KARACHI: This year’s monsoon season, which unfortunately has not ended yet, has caused enormous harm to the lives and properties in Karachi. The damage has largely been of a tangible nature. But the excessive accumulation of rainwater inside the National Academy of Performing Arts (Napa) housed in the historic Hindu Gymkhana, is causing destruction on multiple levels.
While the structure itself is a work of art — a heritage building — its historicity and the artistic dreams that the students and faculty of Napa pursue contribute an invaluable amount to the intangible cultural richness that the city in particular and the country in general are proud of.

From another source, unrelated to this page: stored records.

Ta -4.919 -6.089 1.412
O -0.323 -4.293 1.369
Ta -4.973 -10.932 1.476
Ta 1.456 -8.557 1.462
O -3.123 -10.047 2.021
O -3.094 -5.208 1.998
O -9.408 -7.539 2.081
O -5.578 -4.625 2.511
O -5.659 -9.478 2.558
O 0.755 -6.959 2.567
O -8.514 -5.024 2.735
O -2.147 -7.551 2.766
O -4.609 -2.115 3.346
O -4.619 -6.984 3.358
Ta -2.735 -6.122 3.95
Ta -2.762 -10.904 3.954
Ta -5.593 -3.683 4.089
O -7.371 -2.975 4.088

A periodic cell (LaO50Ta19, charge -2), relaxed in DD-RSH-CAM:
70
Lattice="6.4114 -7.3006 0.0282 -7.7548 -2.4335 5.341 -5.068 -7.3006 -5.3974" pbc="T T T"
Ta -0.893 -13.404 -4.131
O -5.837 -7.111 -4.071
La -3.823 -6.182 -4.044
Ta -3.626 -10.935 -3.948
O -1.744 -10.077 -3.398
O -1.889 -14.929 -3.304
O 2.034 -11.666 -2.753
O -4.225 -9.396 -2.843
O -0.765 -12.419 -2.565
O -7.188 -9.95 -2.612
O -0.824 -7.55 -2.603
O -3.244 -11.759 -2.079
O 3.159 -9.343 -1.973
O -3.26 -6.992 -1.794
Ta -1.436 -10.963 -1.459
Ta -7.852 -8.492 -1.456
O -6.1 -12.615 -1.423
Ta -1.487 -6.067 -1.424
Ta -4.342 -13.383 -1.311
O 0.308 -10.215 -1.262
O -6.06 -7.859 -1.32
Ta 2.095 -6.08 -1.276
O 0.325 -5.444 -1.313
Ta 2.1 -10.868 -1.19
Ta -4.28 -8.53 -1.221
O -8.808 -11.91 -0.775
O -2.437 -14.262 -0.665
O -2.439 -9.403 -0.663
O 3.907 -6.955 -0.7
O -2.463 -4.524 -0.653
O -5.011 -14.864 -0.589
O -4.9 -10.028 -0.115
O 1.484 -7.601 -0.146
O -4.927 -5.113 -0.121
O 1.476 -2.734 -0.143
O -7.812 -14.396 0.097
O -1.469 -11.897 0.096
O -7.827 -9.488 0.065
O -1.422 -7.042 0.149
O -1.478 -2.208 0.068
O -10.184 -10.284 0.492
O 2.382 -5.187 0.637
O -3.966 -12.54 0.651
O -3.953 -7.661 0.702
O -3.935 -2.729 0.733
Ta -8.508 -10.975 1.21
Ta -2.097 -8.533 1.225
Ta -8.528 -6.086 1.234
O -6.699 -11.642 1.288
O -6.734 -6.733 1.315
Ta -2.141 -3.651 1.263
Ta -4.944 -10.991 1.445
O -0.336 -9.201 1.407
Ta -4.95 -6.098 1.412
O -0.339 -4.263 1.36
Ta 1.426 -8.465 1.467
O -3.117 -10.054 2.014
O -3.101 -5.213 1.991
O -9.406 -7.544 2.093
O 0.805 -6.894 2.417
O -5.646 -9.479 2.513
O -5.577 -4.634 2.526
O -8.518 -5.028 2.735
O -2.135 -7.572 2.783
O -4.624 -6.989 3.337
O -4.624 -2.097 3.347
Ta -2.743 -6.116 3.937
Ta -2.762 -10.905 3.952
Ta -5.586 -3.672 4.095
O -7.368 -2.977 4.08

A periodic cell (LaO50Ta19, charge -1, net moment 1 μB), relaxed in DD-RSH-CAM:
70
Lattice="6.4114 -7.3006 0.0282 -7.7548 -2.4335 5.341 -5.068 -7.3006 -5.3974" pbc="T T T"
Ta -0.888 -13.225 -4.192
O -5.99 -7.14 -4.06
La -3.907 -6.283 -4.044
Ta -3.638 -10.908 -3.924
O -1.748 -10.084 -3.395
O -1.952 -14.848 -3.316
O -4.237 -9.363 -2.859
O 2.042 -11.704 -2.79
O -7.207 -9.87 -2.669
O -0.763 -12.394 -2.559
O -0.822 -7.569 -2.586
O -3.239 -11.749 -2.076
O 3.154 -9.351 -1.984
O -3.273 -6.994 -1.795
O -6.045 -12.638 -1.473
Ta -1.44 -10.954 -1.418
Ta -7.857 -8.524 -1.389
Ta -1.495 -6.074 -1.438
O 0.319 -10.229 -1.266
O -6.069 -7.859 -1.304
Ta 2.084 -6.076 -1.289
O 0.311 -5.44 -1.32
Ta -4.289 -13.382 -1.239
Ta 2.11 -10.9 -1.234
Ta -4.299 -8.529 -1.207
O -8.788 -11.898 -0.779
O -2.447 -9.4 -0.664
O 3.889 -6.929 -0.72
O -2.466 -4.517 -0.654
O -4.976 -14.865 -0.555
O -2.4 -14.272 -0.634
O 1.46 -7.602 -0.151
O -4.901 -10.04 -0.121
O -4.926 -5.119 -0.128
O 1.489 -2.725 -0.133
O -7.745 -14.339 0.081
O -1.466 -11.906 0.115
O -7.783 -9.506 0.105
O -1.485 -2.2 0.054
O -1.432 -7.035 0.155
O -10.152 -10.271 0.489
O -3.953 -12.544 0.635
O 2.373 -5.173 0.626
O -3.962 -7.661 0.705
O -3.946 -2.734 0.712
Ta -8.505 -11.005 1.238
Ta -2.137 -8.508 1.218
Ta -2.123 -3.635 1.234
O -6.694 -11.662 1.287
O -6.73 -6.742 1.345
Ta -8.522 -6.097 1.274
O -0.374 -9.223 1.392
Ta 1.376 -8.561 1.401
Ta -4.962 -6.082 1.416
O -0.342 -4.263 1.369
Ta -4.952 -10.983 1.456
O -3.128 -10.047 2.02
O -3.091 -5.196 1.992
O -9.427 -7.556 2.089
O -5.663 -9.476 2.499
O 1.048 -6.954 2.455
O -5.578 -4.617 2.521
O -8.518 -5.014 2.75
O -2.112 -7.569 2.788
O -4.609 -6.981 3.336
O -4.608 -2.105 3.34
Ta -2.766 -10.872 3.95
Ta -2.719 -6.067 3.879
Ta -5.58 -3.67 4.098
O -7.364 -2.958 4.119

A periodic cell (LaO50Ta19, charge +1, atomic moments summing to 0.9 μB), relaxed in r2SCAN:
70
Lattice="6.4114 -7.3006 0.0282 -7.7548 -2.4335 5.341 -5.068 -7.3006 -5.3974" pbc="T T T"
Ta -0.771 -13.501 -4.116
Ta -3.603 -10.911 -4.022
O -5.584 -7.014 -3.954
O -1.75 -10.097 -3.371
O -1.822 -14.979 -3.305
O -4.276 -9.412 -2.883
O 1.978 -11.759 -2.744
O -0.768 -12.464 -2.52
O -7.215 -10.041 -2.479
O -0.766 -7.6 -2.444
O -3.271 -11.673 -2.044
O 3.165 -9.377 -1.968
O -3.276 -6.956 -1.869
Ta -1.288 -10.963 -1.496
Ta -4.186 -13.123 -1.378
Ta -7.882 -8.538 -1.441
Ta -1.502 -6.081 -1.406
O -6.044 -12.7 -1.32
Ta -4.352 -8.444 -1.32
O -6.132 -7.774 -1.318
O 0.329 -5.384 -1.292
Ta 2.159 -10.928 -1.181
O 0.376 -10.158 -1.205
Ta 2.077 -6.063 -1.212
O -8.813 -11.839 -0.693
O -2.393 -9.388 -0.715
O -2.74 -14.363 -0.615
O 3.957 -6.97 -0.633
O -2.456 -4.503 -0.608
O 1.444 -2.809 -0.257
O -4.883 -10.015 -0.153
O 1.481 -7.594 -0.123
O -4.937 -5.159 -0.116
O -1.539 -11.936 0.07
O -7.706 -14.409 0.16
O -7.86 -9.405 0.185
O -1.442 -6.993 0.241
O -1.461 -2.201 0.178
O -10.286 -10.251 0.572
O -4.086 -12.662 0.669
O -3.919 -7.693 0.725
O 2.445 -5.187 0.692
O -3.941 -2.772 0.8
La -11.49 -8.262 0.944
Ta -2.128 -8.653 1.03
O -6.75 -11.643 1.285
Ta -8.552 -10.905 1.284
O -6.728 -6.8 1.331
Ta -8.505 -6.103 1.266
Ta -2.094 -3.7 1.315
Ta -5.002 -10.952 1.432
O -0.353 -9.231 1.387
Ta -4.938 -6.13 1.435
O -0.305 -4.346 1.428
Ta 1.437 -8.534 1.466
O -3.102 -10.049 2.029
O -9.431 -7.584 2.097
O -3.024 -5.313 2.055
O -5.647 -9.471 2.543
O 0.882 -6.886 2.5
O -5.538 -4.633 2.526
O -8.486 -5.075 2.779
O -1.801 -7.672 3.009
O -4.478 -7.024 3.388
O -4.683 -2.066 3.405
O -0.725 -7.994 3.726
Ta -2.807 -10.957 3.984
Ta -2.804 -6.025 4.043
Ta -5.632 -3.665 4.111
O -7.407 -3.003 4.131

The rains that came down with ferocious might on July 24 found their way, through M R Kayani Road, into the Napa premises. Consequently, the garden and the open spaces that lead to the main building and Zia Mohyeddin Theatre got inundated with rainwater, so much so that driving a vehicle or walking into the academy has become a toilsome task, not to mention the detritus and garbage that the area gathered in the wake of the rainy spell.
If walking around the vicinity is no cakewalk anymore, using your olfactory sense is also a struggle.
Since Hindu Gymkhana is heritage building, repair works cannot be undertaken without permission
Not just that, a visit to the cultural space on Wednesday brought to light the cracks and leakage in the ceilings of the structure; and the drip-drop on the floors because of the downpour has burdened those who look after the academy with a new task unrelated to artistic activities.
Talking to Dawn, Farooq Qasim Ali, company secretary at Napa, said, “Rainwater is coming through the ceilings, but since it’s a heritage building, we can’t do anything about it without permission. When the [M R Kayani] road submerges, the water enters Napa. As a preventive measure, we put blocks of cements and stacked them in front of the doors to the rooms, for example, in front of the main entrance to Zia Mohyeddin Theatre. While it did stop the water from entering the building, we could not do anything about the leakage.”
Hindu Gymkhana was built in the 1920s. Designed by Ahmed Husain Agha, it’s believed it was inspired by the tomb of Itamadud Daula in Agra (1628), which is why it’s representative of Mughal revivalist designs (as are a couple of Agha’s other works of architecture in Karachi). It has a raised central section, arched openings, octagonal corner towers and chhajjas.
Napa’s is just one important pre-independence piece of construction that the recent rains have unleashed their wrath on. Karachi is dotted with such colonial legacies. The authorities concerned should realise that monsoons are destroying our collective present and past with equal callousness.